But I have yet to do the side by side for myself. Perhaps it does nothing. Perhaps its just the extra work put into the brewday that the decoction believers are tasting.
Punishing the grains with some boiling seems “right” though ;D
You don’t have to brew a side-by-side on the same day or weekend. It’s nice if you can, but if you can control lots of the process parameters you can brew “side-by-sided” one or two weeks apart. That’s what I do. The most difficult factor to control might be yeast. But you can use dry yeast for that.
Kai
I ended up doing a 30 minute boil of the thick decoction then a 5 min boil for the mashout decoction. Thankfully the rest at 160 softened it up a bit so I didn’t kill myself stirring it!
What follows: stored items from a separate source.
Relaxed structures from a DFT study of Al(dmap)Cl adsorbed on Al-terminated θ-CuAl2(001)

They can include metastable forms and reference structures, such as a clean host or a free molecule. Learned potentials proposed many of the starting structures, and made any amorphous part.

A slab (Al65C5ClCu24H12NO), relaxed in rev-vdW-DF2 with the first 48 atoms held:
109
Lattice="12.0884 0 0 0 12.0884 0 0 0 27.5" pbc="T T F"
Al 3.979 0.957 6
Al 10.023 0.957 6
Al 0.957 2.065 6
Al 7.001 2.065 6
Al 5.088 3.979 6
Al 11.132 3.979 6
Al 2.065 5.088 6
Al 8.11 5.088 6
Al 3.979 7.001 6
Al 10.023 7.001 6
Al 0.957 8.11 6
Al 7.001 8.11 6
Al 5.088 10.023 6
Al 11.132 10.023 6
Al 2.065 11.132 6
Al 8.11 11.132 6
Cu 0 0 7.218
Cu 6.044 0 7.218
Cu 3.022 3.022 7.218
Cu 9.066 3.022 7.218
Cu 0 6.044 7.218
Cu 6.044 6.044 7.218
Cu 3.022 9.066 7.218
Cu 9.066 9.066 7.218
Al 2.065 0.957 8.435
Al 8.11 0.957 8.435
Al 5.088 2.065 8.435
Al 11.132 2.065 8.435
Al 0.957 3.979 8.435
Al 7.001 3.979 8.435
Al 3.979 5.088 8.435
Al 10.023 5.088 8.435
Al 2.065 7.001 8.435
Al 8.11 7.001 8.435
Al 5.088 8.11 8.435
Al 11.132 8.11 8.435
Al 0.957 10.023 8.435
Al 7.001 10.023 8.435
Al 3.979 11.132 8.435
Al 10.023 11.132 8.435
Cu 0 0 9.653
Cu 6.044 0 9.653
Cu 3.022 3.022 9.653
Cu 9.066 3.022 9.653
Cu 0 6.044 9.653
Cu 6.044 6.044 9.653
Cu 3.022 9.066 9.653
Cu 9.066 9.066 9.653
Al 3.953 0.939 10.775
Al 6.976 2.081 10.798
Al 5.08 3.979 10.829
Al 11.134 3.956 10.791
Al 2.068 5.115 10.813
Al 8.112 5.11 10.831
Al 3.962 7.015 10.828
Al 10.017 6.993 10.816
Al 0.947 8.12 10.785
Al 6.99 8.126 10.816
Al 5.092 10.026 10.82
Al 11.171 10.025 10.835
Al 8.149 11.181 10.779
Al 10.082 1 10.907
Al 0.941 2.056 10.857
Al 2.056 11.137 10.865
Cu 6.063 0.009 12.093
Cu 2.994 3.08 12.12
Cu 9.014 3.053 12.119
Cu 12.083 6.035 12.09
Cu 6.036 6.055 12.138
Cu 3.022 9.108 12.146
Cu 9.08 9.067 12.11
Cu 0.078 0.02 12.214
Al 0.806 3.902 13.025
Al 8.083 0.98 13.108
Al 5.034 2.033 13.124
Al 6.88 3.913 13.088
Al 10.024 5.099 13.124
Al 3.881 5.215 13.088
Al 8.165 6.962 13.098
Al 1.999 7.067 13.145
Al 11.196 8.126 13.067
Al 5.146 8.177 13.099
Al 7.011 10.03 13.096
Al 3.971 11.225 13.07
Al 9.926 11.185 13.056
Al 2.198 1.054 13.227
Al 0.982 9.973 13.273
Al 10.897 2.126 13.404
Al 11.922 0.184 14.819
O 0.797 10.668 15.02
Cl 1.665 1.448 15.638
H 2.588 8.814 15.893
H 10.198 10.017 15.983
H 0.147 9.095 16.187
H 9.186 11.469 16.17
C 0.808 9.98 16.285
C 2.214 9.53 16.64
C 9.997 10.886 16.626
H 2.894 10.394 16.667
N 11.208 11.738 16.737
H 10.102 1.413 17.066
C 0.249 10.962 17.319
C 10.893 0.836 17.564
H 2.222 9.033 17.623
H 9.693 10.539 17.629
H 1.033 11.682 17.593
H 11.786 1.465 17.657
H 12.008 10.43 18.23
H 10.548 0.525 18.565

A slab (Al65C5ClCu24H12NO), relaxed in rev-vdW-DF2 with the first 48 atoms held:
109
Lattice="12.0884 0 0 0 12.0884 0 0 0 27.5" pbc="T T F"
Al 3.979 0.957 6
Al 10.023 0.957 6
Al 0.957 2.065 6
Al 7.001 2.065 6
Al 5.088 3.979 6
Al 11.132 3.979 6
Al 2.065 5.088 6
Al 8.11 5.088 6
Al 3.979 7.001 6
Al 10.023 7.001 6
Al 0.957 8.11 6
Al 7.001 8.11 6
Al 5.088 10.023 6
Al 11.132 10.023 6
Al 2.065 11.132 6
Al 8.11 11.132 6
Cu 0 0 7.218
Cu 6.044 0 7.218
Cu 3.022 3.022 7.218
Cu 9.066 3.022 7.218
Cu 0 6.044 7.218
Cu 6.044 6.044 7.218
Cu 3.022 9.066 7.218
Cu 9.066 9.066 7.218
Al 2.065 0.957 8.435
Al 8.11 0.957 8.435
Al 5.088 2.065 8.435
Al 11.132 2.065 8.435
Al 0.957 3.979 8.435
Al 7.001 3.979 8.435
Al 3.979 5.088 8.435
Al 10.023 5.088 8.435
Al 2.065 7.001 8.435
Al 8.11 7.001 8.435
Al 5.088 8.11 8.435
Al 11.132 8.11 8.435
Al 0.957 10.023 8.435
Al 7.001 10.023 8.435
Al 3.979 11.132 8.435
Al 10.023 11.132 8.435
Cu 0 0 9.653
Cu 6.044 0 9.653
Cu 3.022 3.022 9.653
Cu 9.066 3.022 9.653
Cu 0 6.044 9.653
Cu 6.044 6.044 9.653
Cu 3.022 9.066 9.653
Cu 9.066 9.066 9.653
Al 3.967 0.943 10.803
Al 10.023 0.947 10.826
Al 0.941 2.101 10.803
Al 6.987 2.082 10.82
Al 5.087 3.981 10.839
Al 11.138 3.988 10.82
Al 2.065 5.114 10.798
Al 8.116 5.099 10.811
Al 3.946 7 10.811
Al 10.015 6.996 10.827
Al 6.998 8.116 10.812
Al 5.102 10.006 10.805
Al 11.178 9.999 10.773
Al 2.065 11.123 10.821
Al 8.134 11.138 10.813
Al 0.993 8.096 10.884
Cu 0.017 0.023 12.129
Cu 6.067 0.002 12.117
Cu 9.065 3.015 12.125
Cu 3.025 3.056 12.122
Cu 6.02 6.042 12.129
Cu 12.069 6.069 12.11
Cu 9.086 9.052 12.122
Cu 2.99 9.064 12.159
Al 2.139 0.957 13.038
Al 3.825 5.239 13.048
Al 11.275 8.277 13.027
Al 8.184 0.889 13.087
Al 5.119 2.093 13.103
Al 11.194 2.152 13.083
Al 0.957 4.031 13.134
Al 6.975 3.951 13.11
Al 9.987 5.112 13.116
Al 8.127 6.962 13.106
Al 5.131 8.161 13.06
Al 7.002 10.001 13.108
Al 10.049 11.119 13.109
Al 3.988 11.167 13.067
Al 1.891 7.076 13.427
Al 1.081 10.25 13.353
O 1.125 10.117 15.247
Al 0.901 8.275 15.486
H 0.906 0.703 15.736
H 3.747 9.189 15.67
H 2.772 11.178 15.915
H 3.871 7.507 16.229
C 1.771 10.886 16.289
C 3.642 8.533 16.545
C 0.968 0.042 16.614
Cl 11.19 7.92 16.673
H 12.033 11.858 16.914
N 2.252 8.58 17.064
H 4.353 8.849 17.328
H 1.445 0.606 17.43
C 1.894 9.958 17.499
H 2.32 6.611 17.815
H 0.919 9.89 18.006
C 2.117 7.625 18.186
H 2.642 10.344 18.215
H 1.093 7.662 18.574
H 2.836 7.869 18.985

A slab (Al65C5ClCu24H12NO), relaxed in rev-vdW-DF2 with the first 48 atoms held:
109
Lattice="12.0884 0 0 0 12.0884 0 0 0 27.5" pbc="T T F"
Al 3.979 0.957 6
Al 10.023 0.957 6
Al 0.957 2.065 6
Al 7.001 2.065 6
Al 5.088 3.979 6
Al 11.132 3.979 6
Al 2.065 5.088 6
Al 8.11 5.088 6
Al 3.979 7.001 6
Al 10.023 7.001 6
Al 0.957 8.11 6
Al 7.001 8.11 6
Al 5.088 10.023 6
Al 11.132 10.023 6
Al 2.065 11.132 6
Al 8.11 11.132 6
Cu 0 0 7.218
Cu 6.044 0 7.218
Cu 3.022 3.022 7.218
Cu 9.066 3.022 7.218
Cu 0 6.044 7.218
Cu 6.044 6.044 7.218
Cu 3.022 9.066 7.218
Cu 9.066 9.066 7.218
Al 2.065 0.957 8.435
Al 8.11 0.957 8.435
Al 5.088 2.065 8.435
Al 11.132 2.065 8.435
Al 0.957 3.979 8.435
Al 7.001 3.979 8.435
Al 3.979 5.088 8.435
Al 10.023 5.088 8.435
Al 2.065 7.001 8.435
Al 8.11 7.001 8.435
Al 5.088 8.11 8.435
Al 11.132 8.11 8.435
Al 0.957 10.023 8.435
Al 7.001 10.023 8.435
Al 3.979 11.132 8.435
Al 10.023 11.132 8.435
Cu 0 0 9.653
Cu 6.044 0 9.653
Cu 3.022 3.022 9.653
Cu 9.066 3.022 9.653
Cu 0 6.044 9.653
Cu 6.044 6.044 9.653
Cu 3.022 9.066 9.653
Cu 9.066 9.066 9.653
Al 3.972 0.931 10.812
Al 9.984 0.915 10.799
Al 0.939 2.082 10.82
Al 6.983 2.075 10.802
Al 5.107 3.978 10.8
Al 11.136 3.975 10.831
Al 2.107 5.127 10.802
Al 8.116 5.107 10.811
Al 10.003 6.99 10.82
Al 4.027 7.053 10.849
Al 0.954 8.131 10.802
Al 11.14 10.004 10.8
Al 2.083 11.131 10.8
Al 8.064 11.086 10.837
Al 6.984 8.131 10.924
Al 5.098 10.018 10.941
Cu 12.077 0.003 12.105
Cu 3.017 3.012 12.114
Cu 9.069 3.011 12.111
Cu 12.086 6.041 12.115
Cu 6.059 6.07 12.142
Cu 9.063 9.031 12.134
Cu 3.047 9.082 12.148
Cu 6.021 12.079 12.14
Al 2.151 0.841 13.011
Al 8.142 0.965 13.088
Al 5.136 2.124 13.083
Al 11.165 2.098 13.095
Al 0.926 3.946 13.099
Al 7.015 3.984 13.127
Al 3.956 5.037 13.103
Al 9.932 5.165 13.057
Al 2.033 6.965 13.091
Al 11.188 8.145 13.103
Al 0.958 10.034 13.126
Al 10.059 11.139 13.103
Al 8.091 7.01 13.326
Al 7.42 10.39 13.429
Al 3.983 11.11 13.365
Al 4.658 7.653 13.498
Al 5.826 9.268 15.103
O 4.481 10.667 15.142
Cl 7.738 7.358 15.584
H 3.378 1.12 15.691
H 5.592 0.083 16.049
C 4.684 11.566 16.253
C 3.506 0.401 16.511
H 2.574 11.912 16.61
H 7.45 11.154 16.867
H 8.091 9.523 17.178
N 5.976 9.647 17.162
H 3.677 0.969 17.438
C 4.903 10.645 17.445
C 7.31 10.24 17.458
H 3.967 10.09 17.612
H 4.824 7.965 17.739
H 6.59 7.747 17.869
C 5.767 8.452 18.02
H 5.15 11.208 18.361
H 7.38 10.476 18.534
H 5.726 8.757 19.08

A slab (Al65C5ClCu24H12NO), relaxed in rev-vdW-DF2 with the first 48 atoms held:
109
Lattice="12.0884 0 0 0 12.0884 0 0 0 27.5" pbc="T T F"
Al 3.979 0.957 6
Al 10.023 0.957 6
Al 0.957 2.065 6
Al 7.001 2.065 6
Al 5.088 3.979 6
Al 11.132 3.979 6
Al 2.065 5.088 6
Al 8.11 5.088 6
Al 3.979 7.001 6
Al 10.023 7.001 6
Al 0.957 8.11 6
Al 7.001 8.11 6
Al 5.088 10.023 6
Al 11.132 10.023 6
Al 2.065 11.132 6
Al 8.11 11.132 6
Cu 0 0 7.218
Cu 6.044 0 7.218
Cu 3.022 3.022 7.218
Cu 9.066 3.022 7.218
Cu 0 6.044 7.218
Cu 6.044 6.044 7.218
Cu 3.022 9.066 7.218
Cu 9.066 9.066 7.218
Al 2.065 0.957 8.435
Al 8.11 0.957 8.435
Al 5.088 2.065 8.435
Al 11.132 2.065 8.435
Al 0.957 3.979 8.435
Al 7.001 3.979 8.435
Al 3.979 5.088 8.435
Al 10.023 5.088 8.435
Al 2.065 7.001 8.435
Al 8.11 7.001 8.435
Al 5.088 8.11 8.435
Al 11.132 8.11 8.435
Al 0.957 10.023 8.435
Al 7.001 10.023 8.435
Al 3.979 11.132 8.435
Al 10.023 11.132 8.435
Cu 0 0 9.653
Cu 6.044 0 9.653
Cu 3.022 3.022 9.653
Cu 9.066 3.022 9.653
Cu 0 6.044 9.653
Cu 6.044 6.044 9.653
Cu 3.022 9.066 9.653
Cu 9.066 9.066 9.653
Al 3.966 0.939 10.813
Al 10.012 0.927 10.799
Al 0.952 2.059 10.816
Al 7.001 2.069 10.835
Al 11.149 3.95 10.8
Al 5.107 3.966 10.814
Al 2.081 5.094 10.82
Al 8.136 5.097 10.803
Al 3.97 6.992 10.825
Al 10.036 7.004 10.82
Al 0.911 8.121 10.809
Al 6.995 8.135 10.814
Al 5.1 10.021 10.813
Al 2.067 11.132 10.821
Al 8.128 11.133 10.801
Al 11.106 10.012 10.873
Cu 6.044 0.012 12.116
Cu 3.029 3.012 12.119
Cu 9.065 2.994 12.123
Cu 0.017 6.01 12.108
Cu 6.046 6.058 12.125
Cu 3.022 9.055 12.125
Cu 9.095 9.069 12.149
Cu 12.073 12.052 12.14
Al 8.224 0.814 13.043
Al 8.16 6.922 13.042
Al 0.858 9.863 13.008
Al 2.094 0.917 13.109
Al 5.13 2.111 13.097
Al 11.165 2.066 13.086
Al 0.941 3.92 13.107
Al 6.987 3.967 13.112
Al 10.032 5.03 13.119
Al 3.96 5.105 13.107
Al 2.098 6.949 13.101
Al 5.149 8.183 13.094
Al 7.014 10.05 13.119
Al 3.956 11.155 13.111
Al 10.911 7.745 13.353
Al 10.095 11.075 13.376
O 10.49 10.698 15.215
Al 11.377 9.083 15.446
H 8.373 8.977 15.694
H 9.912 1.217 15.844
H 8.648 11.201 16.015
H 8.824 7.332 16.192
C 9.709 11.208 16.329
C 8.716 8.367 16.542
Cl 1.1 9.378 16.624
C 10.13 0.535 16.679
H 11.209 0.57 16.891
N 10.029 8.851 17.035
H 7.967 8.412 17.351
C 9.928 10.256 17.511
H 9.578 0.891 17.563
H 10.627 6.947 17.715
H 10.882 10.497 18.005
C 10.499 7.96 18.12
H 9.111 10.358 18.248
H 11.464 8.318 18.495
H 9.76 7.932 18.938

A slab (Al65C5ClCu24H12NO), relaxed in rev-vdW-DF2 with the first 48 atoms held:
109
Lattice="12.0884 0 0 0 12.0884 0 0 0 27.5" pbc="T T F"
Al 3.979 0.957 6
Al 10.023 0.957 6
Al 0.957 2.065 6
Al 7.001 2.065 6
Al 5.088 3.979 6
Al 11.132 3.979 6
Al 2.065 5.088 6
Al 8.11 5.088 6
Al 3.979 7.001 6
Al 10.023 7.001 6
Al 0.957 8.11 6
Al 7.001 8.11 6
Al 5.088 10.023 6
Al 11.132 10.023 6
Al 2.065 11.132 6
Al 8.11 11.132 6
Cu 0 0 7.218
Cu 6.044 0 7.218
Cu 3.022 3.022 7.218
Cu 9.066 3.022 7.218
Cu 0 6.044 7.218
Cu 6.044 6.044 7.218
Cu 3.022 9.066 7.218
Cu 9.066 9.066 7.218
Al 2.065 0.957 8.435
Al 8.11 0.957 8.435
Al 5.088 2.065 8.435
Al 11.132 2.065 8.435
Al 0.957 3.979 8.435
Al 7.001 3.979 8.435
Al 3.979 5.088 8.435
Al 10.023 5.088 8.435
Al 2.065 7.001 8.435
Al 8.11 7.001 8.435
Al 5.088 8.11 8.435
Al 11.132 8.11 8.435
Al 0.957 10.023 8.435
Al 7.001 10.023 8.435
Al 3.979 11.132 8.435
Al 10.023 11.132 8.435
Cu 0 0 9.653
Cu 6.044 0 9.653
Cu 3.022 3.022 9.653
Cu 9.066 3.022 9.653
Cu 0 6.044 9.653
Cu 6.044 6.044 9.653
Cu 3.022 9.066 9.653
Cu 9.066 9.066 9.653
Al 3.943 0.945 10.796
Al 10.006 0.949 10.837
Al 0.902 2.106 10.77
Al 5.115 3.956 10.788
Al 2.063 5.098 10.819
Al 8.152 5.068 10.847
Al 3.964 6.994 10.822
Al 10.016 6.985 10.792
Al 0.944 8.116 10.824
Al 6.999 8.128 10.814
Al 5.096 10.023 10.832
Al 11.13 10.011 10.82
Al 2.052 11.139 10.821
Al 8.119 11.144 10.774
Al 7.03 2.046 10.891
Al 11.075 3.992 10.888
Cu 5.994 0.016 12.133
Cu 2.983 3.041 12.089
Cu 12.083 6.045 12.132
Cu 6.049 6.093 12.109
Cu 9.065 9.038 12.097
Cu 3.022 9.068 12.135
Cu 12.049 12.069 12.125
Cu 9.067 2.917 12.222
Al 8.224 6.904 13.033
Al 2.011 0.994 13.099
Al 5.027 2.116 13.069
Al 0.882 3.92 13.062
Al 6.878 4.006 13.078
Al 3.98 5.098 13.102
Al 2.119 6.954 13.103
Al 11.126 8.111 13.121
Al 5.171 8.215 13.094
Al 0.9 9.964 13.1
Al 7.048 10.07 13.13
Al 3.864 11.21 13.085
Al 9.903 11.16 13.056
Al 11.198 1.992 13.248
Al 7.973 0.845 13.321
Al 10.144 5.067 13.393
Al 8.986 3.173 14.819
O 7.914 1.638 15.029
Cl 10.836 1.901 15.68
H 6.43 11.579 15.841
H 6.11 1.936 15.98
H 6.296 4.14 16.008
C 7.109 1.51 16.211
H 7.415 5.514 16.158
C 6.955 0.058 16.624
C 7.083 4.581 16.634
N 8.239 3.653 16.741
H 7.94 11.686 16.791
H 9.606 5.213 17.123
C 7.809 2.338 17.291
H 6.362 12.074 17.549
H 8.716 1.804 17.612
C 9.271 4.281 17.599
H 6.684 4.795 17.64
H 10.128 3.606 17.699
H 7.151 2.484 18.167
H 8.852 4.507 18.595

finished at 1.067 (my hydro reads 3 points heavy for some reason…)
I personally wouldn’t bother with a decoction if it’s boiled less than an hour. No hard data to back this up, just my tastebuds. Two hours is even better, IMO. FWIW, you really shouldn’t have to stir constantly. If you do, your decoction is likely too thick. The pic posted above is WAY too thick, IMO.
Yeah, that pic does look kinda scary ha ha That was right after scooping it in, so the grain must have been piled up a little bit, trust me it did have some liquid in there (or I would have added some!) a quick sacc rest loosened it up a lot more. Once it was boiling I just gave it a quick stir once in awhile.
Cool. Yeah, a sacc rest will definitely loosen it up.